The New-Products manager asked me, “Your actuarial failure rate estimates (from vehicle registrations, bills-of-materials, and automotive aftermarket store sales) are for dead-forever parts with at most one failure. What if auto parts could be renewed or replaced more than once?” Chagrined, I wrote a spreadsheet program to estimate actuarial rates for renewal processes, without life data. But what is the corresponding estimator from grouped, cohort renewal counts like the Kaplan-Meier estimator for grouped, cohort failure counts?

The Kaplan-Meier estimator is for dead-forever, failure counts!

The Kaplan-Meier reliability estimator is well known and widely taught [Kaplan and Meier]. It’s in reliability books [Gertsbakh chapter 5 and Aalen et al. chapter 3] and software [SAS, JMP, XLSTAT, R, SPSS,…] It’s the nonparametric maximum likelihood estimator (npmle) of the reliability function from grouped ages at first failures and survivors’ ages (right-censored ages at first failures). The Nelson-Aalen estimator is the npmle of the cumulative hazard function, A(t) (sum of actuarial rates up to age t) from the same data [Aalen et al.]. Those estimators are NOT FOR RENEWAL COUNTS!. Thanks to Wayne Nelson for asking me about reliability estimation from renewal process counts. Plugging grouped renewal counts into the Kaplan-Meier estimator does not estimate reliability.

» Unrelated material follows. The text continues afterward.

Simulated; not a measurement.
{"formula": "NaCa2Al4(CO3)4(OH)8Cl", "space_group": "P4/nmm", "property": "effective masses", "method": {"name": "r²SCAN+rVV10 without spin–orbit coupling or phonons, as the bare bands' conductivity masses, averaged over each edge's carriers at 300 K", "program": "The DFT code and BoltzTraP2 26.3.1", "known_error": "We have no test on bands as narrow as its holes', whose masses depend strongly on the functional, and whose real carriers often hop as small polarons, while in our tests the electrons' masses of 12 semiconductors were 8% off HSE06's."}, "notes": ["A carrier's mass is the harmonic mean over directions.", "The distance to the next band is the least at one k-point, among the states within 0.1 eV of the edge.", "The remaining notes are on the crystal's structure and ground state.", "The gap in r²SCAN+rVV10 is typically 20 to 30% too narrow, by our tests."], "structure": {"origin_choice": 2, "cell": {"a": 11.172, "c": 6.493}, "sites": [["Na", "2c", 0.25, 0.25, 0.0753], ["Ca", "4d", 0, 0, 0], ["Al", "8h", 0.0952, 0.9048, 0.5], ["H", "8i", 0.25, 0.5564, 0.2619], ["H", "8j", 0.121, 0.121, 0.4171], ["C", "8i", 0.25, 0.5115, 0.8449], ["O", "8i", 0.25, 0.0371, 0.0221], ["O", "8i", 0.25, 0.5937, 0.397], ["O", "8j", 0.0607, 0.0607, 0.3877], ["O", "16k", 0.0367, 0.6497, 0.2411], ["Cl", "2c", 0.25, 0.25, 0.5286]], "relaxed_in": "r²SCAN+rVV10", "starting_structure": "a measured one from the Crystallography Open Database"}, "values": {"electron_mass_mₑ": 0.66, "electron_masses_by_direction_mₑ": {"in the ab plane": 0.64, "along c": 0.7}, "electron_density_of_states_mass_mₑ": 0.64, "effective_density_of_conduction_states_at_300_K_per_cm3": 1.3e+19, "conduction_bottom_at": "Γ", "distance_to_the_next_conduction_band_eV": 0.26, "hole_mass_mₑ": 6.7, "hole_masses_by_direction_mₑ": {"in the ab plane": 5.2, "along c": 16}, "hole_density_of_states_mass_mₑ": 8.8, "effective_density_of_valence_states_at_300_K_per_cm3": 6.5e+20, "valence_top_at": "A", "distance_to_the_next_valence_band_eV": 0.0}, "ground_state": {"method": "r²SCAN+rVV10", "program": "dft", "energy_above_hull_meV_per_atom": 0, "magnetic_order": "none"}, "notes_on_the_results": {"notes": ["Two bands meet at the valence top, to within 5 meV."]}, "run_times": {"this_property": ["r²SCAN+rVV10 single point with band energies, 6 runs (80 atoms, 12 k-points): from 12 s (bands at 1 k-point) to 3.3 min (bands at 320 k-points) on 16 vCPUs (AMD EPYC), summing to 8.2 min.", "BoltzTraP2, band interpolation and Boltzmann transport (80 atoms, 18 bands, 223 irreducible k-points): 4 s on 4 vCPUs (AMD EPYC).", "Together these used 2.2 vCPU-hours."]}}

Table 1 shows simulated grouped, censored failure counts. It is so-called a “Nevada” table because the period-grouped failure counts look like a mirror image of Nevada on its side. Notice there were more failures than ships? Cohorts “Ships” are in periods 1-6 (column 2) and failure counts in periods 1-6 are in rows 2-7. Where did they all come from? Renewal processes.

Table 1. Simulated input data for Kaplan-Meier estimator. “Ships” cohorts are in column 2 and body of the table contains grouped failure counts from each cohort in each age interval 1-6.

Period	Ships	1	2	3	4	5	6	Total
1	6	10	2	3	4	1	6	26
2	6		12	0	2	2	2	18
3	6			5	1	0	0	6
4	6				11	4	2	17
5	6					9	1	10
6	6						1	1
Sums	36	10	14	8	18	16	12

For dead-forever products or parts, the Kaplan-Meier estimator from grouped failure counts by ships cohort has less uncertainty than estimators from ships and returns counts [George, July 2017]. But the Kaplan-Meier estimator is not a reliability estimator for renewal process ships cohorts and grouped renewal counts! There is no reliability estimator from grouped by cohort renewal counts in a Nevada table.

The Kaplan-Meier estimator from grouped renewal counts produces an estimate of 1‑F*(t), the convolution an unknown number of lifetimes of the underlying reliability function 1-F(t). F*(t) could be useful for estimating the renewal function m(t) = E[N(t)] (N(t) is the number of failures up to time t.).

The table 1 “Ships” cohorts and the “Sums” bottom row contain statistically sufficient data to estimate nonparametric reliability functions, even for renewal processes [George, 2021]. Why not use the least-squares estimator from ships and returns counts [George, 2017]? Some question the principle of maximum likelihood [Berkson] compared with minimum chi-square estimation (least squares), especially when the cost of error is proportional to the square of the error (variance). The asymptotic (Greenwood) variance-covariance of the Kaplan-Meier estimator fails for finite sample sizes [George, March 2023].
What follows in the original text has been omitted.